ISLAMABAD, Sept 13: Having failed to improve recovery of outstanding electricity bills now exceeding Rs330 billion, the government decided on Thursday to hand over cases of defaulters and conniving officers of distribution companies to the National Accountability Bureau for criminal proceedings.
Informed sources told Dawn that a meeting presided over by Water and Power Minister Chaudhry Ahmad Mukhtar was informed on Thursday that the total recovery of electricity bills in the first two months of the current fiscal year stood unchanged at the last year level of 84 per cent.
The meeting was informed that unpaid electricity bills payable by public sector consumers had gone beyond Rs133 billion while the amount payable by private defaulters had increased to Rs197 billion. Therefore, other than normal receivables the total outstanding amount to be paid by public and private sector defaulters stood at Rs330 billion.
The Sukkur Electric Supply Company was identified as the worst performer with its recovery being only 57 per cent while Gujranwala Electric Power Company stood out as the best performer with the recovery rate of over 92 per cent. Recovery by most of the companies operating in Punjab hovered between 85 and 92 per cent.

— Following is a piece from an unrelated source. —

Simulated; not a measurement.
{"reaction": "Ti(NMe2)3(OtBu) → Ti(NMe2)2(OtBu) + NMe2", "what": "Loss of NMe2 from (tert-butoxo)tris(dimethylamido)titanium as a radical, in the gas", "ligands": {"NMe2": "dimethylamido", "OtBu": "tert-butoxo"}, "about": "Each species is calculated as one uncharged molecule in vacuum, in its lowest form found, whatever its form in a real solid, liquid or vapour. Molecules are chosen to fill series, and some have never been made.", "series": ["Loss of NMe2 from M(NMe2)3(OtBu) as a radical, in the gas", "Loss of X from Ti(OtBu)X3 as a radical, in the gas", "Loss of NMe2 from Ti(NMe2)3Z as a radical, in the gas"], "method": {"program": "The DFT code, in Gaussian basis sets, with all electrons and scalar relativity (X2C).", "structures": "Shapes, conformers and spins were searched with the learned potential OrbMol-v2. The lowest few of each spin were then relaxed in PBE0-D3(BJ), which also gave the harmonic vibrations. That used x2c-TZVPPall on C and H, and the energies' basis on other atoms.", "energies": "Single points on those structures, each with a search for lower electronic states, in x2c-TZVPPall (quadruple zeta from K on) with added diffuse functions, and with no counterpoise correction. Open shells are unrestricted, and so is a singlet where that lowers it. Each species has the spin that is lowest in ωB97M-V, which is the main method. ωB97M(2) is a double hybrid. Its second-order term can fail badly for a partly filled d shell, above all in the first row.", "CCSD(T)": "On restricted Hartree–Fock orbitals, in x2c-TZVPPall, plus MP2's change on going to x2c-QZVPPall with added diffuse functions. Hf to Hg instead have cc-pwCVTZ-PP and cc-pwCVQZ-PP, with core potentials. The valence is correlated, with any shells just under it, and the rest is frozen. It isn't extrapolated to a complete basis.", "thermal_terms": "An ideal gas at 1 bar, of rigid rotors with PBE0-D3(BJ)'s unscaled harmonic vibrations. The entropy of modes under about 100 cm⁻¹ is damped by Grimme's formula. Only one conformer counts, so entropies and free energies of floppy molecules are rough. All the methods share these terms, and the spin–orbit shift.", "charges_and_bond_orders": "Intrinsic charges and spin populations come from the DFT code's own form of intrinsic atomic orbitals, and bond orders are Wiberg–Mayer indices in similar orbitals.", "spin_orbit_coupling": "Only degenerate radicals' first-order lowering is counted, from their PBE0 orbitals, or for a free atom from the DFT code's built-in PBE atom."}, "check_against_measurements": "This reaction counts as unchecked, as the check had too few cases like it. On 30 measured transition metals' bond enthalpies (nearly all to F, Cl or methyl, and none of them to Zr or Hf), ωB97M-V is off by a mean of 18 kJ/mol (4.8%), and passes the marks that were set beforehand.", "check_of_the_search": "Of 139 random reactions that were searched again, with 2.5 times the effort and other random starts, 0 of 263 species and 2 of 32 saddles came out over 4 kJ/mol lower. The largest fall in a barrier was 41 kJ/mol (13%). The reaction enthalpies moved by a mean of 0.1 kJ/mol (0.04%). That leaves out 1 whose repeat hadn't ended.", "doubts": ["Some of these results are doubtful; see the notes after them."], "products_less_reactants": {"enthalpy_at_298_K_kJ_per_mol": {"ωB97M-V": 308.3, "PBE0-D3(BJ)": 308.4, "r²SCAN-D4": 318.4, "ωB97M(2)": 333.1, "CCSD(T)": 340.5}, "agreement": "The 5 values agree on its sign. They span 32 kJ/mol, or 10% of ωB97M-V's.", "its_parts_kJ_per_mol": {"ωB97M-V electronic energy": 318.8, "spin–orbit shift": 0.0, "PBE0-D3(BJ) zero-point energy": -12.4, "heating to 298 K": 1.9}, "PBE0-D3(BJ)_entropy_at_298_K_J_per_mol_K": 199, "ωB97M-V_Gibbs_energy_at_1_bar_kJ_per_mol": {"298 K": 249, "500 K": 208, "700 K": 167}, "D3(BJ)_dispersion's_part_of_PBE0's_value_kJ_per_mol": 25.9}, "the_broken_bond_in_PBE0-D3(BJ)": {"ligand": "NMe2", "distances_Å": {"Ti–N": 1.899}, "bond_order": 0.96, "relaxed_force_constant_N_per_m": 307, "ligand's_intrinsic_charge_e": -0.32, "ligand's_Bader_charge_e": -0.52, "electronic_energy_to_part_the_unrelaxed_fragments_kJ_per_mol": 352, "their_relaxation_afterwards_kJ_per_mol": {"the rest": -32, "the ligand": -1}}, "ceilings_on_the_rate": {"method": "A rough ceiling, as no path was searched: the equilibrium constant, times the rate at which the two products would rejoin if every collision of hard spheres 5 Å across did so, and at most kT/h. A barrier to rejoining, a change of spin or the need to line up makes the real rate lower, perhaps by powers of ten. It's the forward rate alone, in the high-pressure limit, so a small molecule at a reactor's pressure can be far slower, and a surface far faster. The rates aren't checked against measurements, and an error of 10 kJ/mol changes one 8-fold at 300 °C. The methods share their entropies, whose error can be tenfold too, and isn't in the spread.", "200 °C": {"log10_of_the_rate_per_s": {"ωB97M-V": -13.7, "PBE0-D3(BJ)": -13.7, "r²SCAN-D4": -14.9, "ωB97M(2)": -16.5, "CCSD(T)": -17.3}, "spread_across_methods_in_powers_of_ten": 3.6, "in_ωB97M-V": {"set_by": "the products' parting", "ΔH_kJ_per_mol": 307, "log10_of_the_prefactor_of_exp(−ΔH/RT)_per_s": 20.1}}, "300 °C": {"log10_of_the_rate_per_s": {"ωB97M-V": -7.8, "PBE0-D3(BJ)": -7.8, "r²SCAN-D4": -8.8, "ωB97M(2)": -10.1, "CCSD(T)": -10.8}, "spread_across_methods_in_powers_of_ten": 2.9, "in_ωB97M-V": {"set_by": "the products' parting", "ΔH_kJ_per_mol": 306, "log10_of_the_prefactor_of_exp(−ΔH/RT)_per_s": 20.0}}, "400 °C": {"log10_of_the_rate_per_s": {"ωB97M-V": -3.7, "PBE0-D3(BJ)": -3.7, "r²SCAN-D4": -4.5, "ωB97M(2)": -5.6, "CCSD(T)": -6.2}, "spread_across_methods_in_powers_of_ten": 2.5, "in_ωB97M-V": {"set_by": "the products' parting", "ΔH_kJ_per_mol": 304, "log10_of_the_prefactor_of_exp(−ΔH/RT)_per_s": 19.9}}}, "species": [{"species": "Ti(NMe2)3(OtBu)", "name": "(tert-butoxo)tris(dimethylamido)titanium", "formula": "C10H27N3OTi", "spin": "singlet", "starts_relaxed": {"by the learned potential": 40, "by DFT, until clearly higher": 2}, "in_PBE0-D3(BJ)": {"bonds_to_the_centre": [{"ligand": "NMe2", "count": 3, "distances_Å": {"Ti–N": 1.894}, "bond_order": 0.99, "relaxed_force_constant_N_per_m": 316, "ligand's_intrinsic_charge_e": -0.31}, {"ligand": "OtBu", "count": 1, "distances_Å": {"Ti–O": 1.802}, "bond_order": 0.92, "relaxed_force_constant_N_per_m": 335, "ligand's_intrinsic_charge_e": -0.4}], "angles_degrees": {"N–Ti–N": [106, 107, 108], "N–Ti–O": [111, 113]}, "centre's_charge_e": {"intrinsic": 1.35, "Bader": 2.16}, "dipole_moment_D": 0.46, "highest_filled_level_eV": -5.86, "orbital_gap_eV": 5.52, "zero_point_energy_kJ_per_mol": 971.8, "entropy_at_298_K_J_per_mol_K": 664, "strongest_harmonic_infrared_bands_[cm⁻¹,km/mol]": [[995, 404], [1074, 300], [1232, 350], [2967, 701], [3000, 273]], "atoms_Å": "Ti 0.000 0.000 0.000; C -0.023 -0.959 -2.717; N 0.490 -1.190 -1.390; C 1.398 -2.303 -1.333; H -0.585 -1.828 -3.088; H -0.699 -0.101 -2.728; H 0.782 -0.757 -3.437; H 1.780 -2.432 -0.320; H 2.256 -2.162 -2.007; H 0.904 -3.239 -1.633; C 1.057 -1.046 2.610; N 1.216 -0.225 1.440; C 2.449 0.522 1.449; H 1.091 -0.448 3.532; H 1.856 -1.799 2.687; H 0.102 -1.572 2.581; H 3.325 -0.143 1.464; H 2.526 1.153 0.561; H 2.520 1.176 2.331; C -2.324 0.209 1.630; N -1.699 -0.586 0.603; C -2.525 -1.675 0.162; H -1.669 1.027 1.944; H -2.547 -0.391 2.525; H -3.271 0.652 1.289; H -2.015 -2.246 -0.614; H -3.483 -1.320 -0.246; H -2.762 -2.360 0.989; C -2.004 2.768 -1.366; C -0.552 2.952 -0.941; C -0.464 3.883 0.262; C 0.276 3.497 -2.097; O -0.020 1.707 -0.576; H -2.585 2.342 -0.546; H -2.065 2.088 -2.218; H -2.453 3.720 -1.653; H 0.573 3.976 0.588; H -0.844 4.877 0.019; H -1.051 3.483 1.092; H 0.235 2.810 -2.944; H 1.318 3.607 -1.794; H -0.096 4.471 -2.422"}}, {"species": "Ti(NMe2)2(OtBu)", "name": "(tert-butoxo)bis(dimethylamido)titanium", "formula": "C8H21N2OTi", "spin": "doublet", "⟨S²⟩_in_ωB97M-V": 0.753, "starts_relaxed": {"by the learned potential": 32, "by DFT, until clearly higher": 2}, "in_PBE0-D3(BJ)": {"bonds_to_the_centre": [{"ligand": "NMe2", "count": 2, "distances_Å": {"Ti–N": 1.914}, "bond_order": 0.94, "relaxed_force_constant_N_per_m": 287, "ligand's_intrinsic_charge_e": -0.38}, {"ligand": "OtBu", "count": 1, "distances_Å": {"Ti–O": 1.79}, "bond_order": 0.97, "relaxed_force_constant_N_per_m": 388, "ligand's_intrinsic_charge_e": -0.4}], "angles_degrees": {"N–Ti–N": [124], "N–Ti–O": [118]}, "centre's_charge_e": {"intrinsic": 1.15, "Bader": 1.79}, "centre's_intrinsic_spin_population": 1.1, "dipole_moment_D": 0.21, "highest_filled_level_eV": -4.76, "orbital_gap_eV": 4.08, "zero_point_energy_kJ_per_mol": 756.6, "entropy_at_298_K_J_per_mol_K": 584, "strongest_harmonic_infrared_bands_[cm⁻¹,km/mol]": [[996, 326], [1089, 324], [1235, 392], [2970, 504], [3005, 179]], "atoms_Å": "Ti 0.000 0.000 0.000; C -2.457 -1.512 0.811; N -1.815 -0.250 0.552; C -2.700 0.862 0.796; H -3.316 -1.680 0.145; H -2.830 -1.568 1.844; H -1.764 -2.345 0.675; H -2.194 1.810 0.603; H -3.054 0.877 1.837; H -3.589 0.821 0.149; C 2.544 -1.246 -0.811; N 1.125 -1.416 -0.623; C 0.690 -2.739 -0.985; H 2.854 -0.234 -0.543; H 2.837 -1.421 -1.856; H 3.121 -1.947 -0.190; H 1.155 -3.511 -0.353; H -0.394 -2.841 -0.890; H 0.946 -2.974 -2.028; C 0.872 3.516 1.527; C 1.192 2.958 0.146; C 0.524 3.793 -0.937; C 2.698 2.906 -0.073; O 0.686 1.652 0.070; H 1.251 4.534 1.635; H -0.208 3.530 1.687; H 1.326 2.892 2.298; H 0.730 3.367 -1.920; H 0.891 4.822 -0.920; H -0.557 3.809 -0.789; H 2.921 2.481 -1.054; H 3.168 2.282 0.690; H 3.138 3.904 -0.021"}}, {"species": "NMe2", "name": "dimethylaminyl radical", "formula": "C2H6N", "smiles": "C[N]C", "spin": "doublet", "⟨S²⟩_in_ωB97M-V": 0.754}], "notes_on_the_results": {"doubts": ["ωB97M-V's reaction energy is 32 kJ/mol below CCSD(T)'s 351 (both electronic), so the main value is unsure."]}, "run_times": ["search over shapes, conformers and spins, with the learned potential OrbMol-v2, 3 runs (9 to 42 atoms): 11 to 476 s each on 4 vCPUs (AMD EPYC).", "PBE0-D3(BJ) relaxations and vibrations, in the DFT code, 2 runs (33 to 42 atoms): 774 to 1,066 s each on 16 vCPUs (AMD EPYC).", "single points in four functionals, with PBE0's charges and bond orders, in the DFT code, 2 runs (33 to 42 atoms): 428 to 433 s each on 16 vCPUs (AMD EPYC).", "PBE0-D3(BJ) relaxations and vibrations, in the DFT code (9 atoms): 16 s on 4 vCPUs (AMD EPYC).", "single points in four functionals, with PBE0's charges and bond orders, in the DFT code (9 atoms): 31 s on 4 vCPUs (AMD EPYC).", "CCSD(T) in a triple-zeta basis, and MP2 in a quadruple-zeta one, in the DFT code, 2 runs (33 to 42 atoms): 160 to 294 s each on one H200.", "CCSD(T) in a triple-zeta basis, and MP2 in a quadruple-zeta one, in the DFT code (9 atoms): 28 s on 8 vCPUs (AMD EPYC).", "PBE0-D3(BJ) single points of the two unrelaxed fragments, in the DFT code (33 atoms): 20 s on 16 vCPUs (AMD EPYC)."]}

This situation was unacceptable to the minister who had taken the electricity crisis as a challenge when he opted to give up the ministry of defence to become minister for water and power. He told participants of the meeting that he could not face politicians and power consumers when bill recovery ratio did not improve even a single digit.
Some heads of the power companies, the sources said, pledged to improve recoveries by next month, but the minister said he had been hearing such promises for several months now but the situation had not improved on the ground.
The minister informed the chief executive of distribution companies that the government had decided to proceed against officials failing to achieve targets or conniving with defaulters both under disciplinary rules and criminal proceedings.